On 10/07/2014 04:11 AM, Rich Felker wrote:
> On Mon, Oct 06, 2014 at 09:50:47PM -0700, David Daney wrote:
>>>> the out-of-line execution trick, but do it somewhere other than in
>>>> stack memory.
>>> How do you answer Andy Lutomirski's question about what happens when a
>>> signal handler interrupts execution while the program counter is
>>> pointing at this "out-of-line execution" trampoline? This seems like a
>>> show-stopper for using anything other than the stack.
>> It would be nice to support, but not doing so would not be a
>> regression from current behavior.
>
> It's not just "nice" to support, it's mandatory.

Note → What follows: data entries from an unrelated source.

Calculated properties

* CuFeS2 [I-42d], share: 10: HSE06 with 10% exact exchange band gap by HSE06 with 10% exact exchange 0.57 eV; vs expt.: band gap = 0.53 eV (chalcopyrite)
* FeOCl-type zirconium nitride bromide: r2SCAN+D4 theoretical Kane energy of the transition across the least direct gap 1.68 eV, theoretical height of the onset of absorption above the band gap 0.01 eV
* L12 AlPt3: DFT (r2SCAN) volume 14.7 Å³ per atom
* LiI3 [P42/mcm, no. 132]: r2SCAN+D4 theoretical least direct gap 1.24 eV
* KSbTe2 [Fdd2, no. 43]: r2SCAN, of the electrons alone, at long wavelengths birefringence 0.670, refractive index 3.034
* NiAs-type scandium monotelluride [P63/mmc, no. 194]: DFT (PBEsol) density 5.84 g/cm³, states at Fermi level 0.79 per eV per atom; vs expt.: density = 5.65 g/cm³ (hexagonal, 298 K)
* Li2NaAs [Imm2, no. 44]: DFT (r2SCAN) density 2.77 g/cm³, cohesive energy 2.45 eV/atom
* LaBi3 [Pm-3m]: PBEsol with the coupling to phonons Sommerfeld coefficient γ 9.62 mJ/(mol K²)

Otherwise you will
> execute essentially *random instructions* in this case, providing a
> very nice attack vector that can almost certainly be elevated to
> arbitrary code execution via timing of signals during floating point
> code.
>
> The current behavior in regards to this is correct: because you have a
> *stack*, each trampoline is pushed onto the stack in its own context,
> and popped when it's no longer needed. You can have arbitrarily many
> such trampolines up to the stack size. Note that each nested signal
> handler already requires sizeof(ucontext_t) in stack space, so these
> trampolines are a negligible additional cost without major effects on
> the number of signal handlers you can nest without overflowing the
> stack.

Yes, the stack takes care of the allocations, but the current 
implementation has many problems:

1) Signals clobber the emulation area.
2) Signals caused by the emulation, have incorrect saved machine state.

We have a low bar to pass, any new solution doesn't have to be perfect, 
it only has to be an improvement.

Keep in mind that we are not starting from a clean slate, there are many 
years of legacy code that has built up here.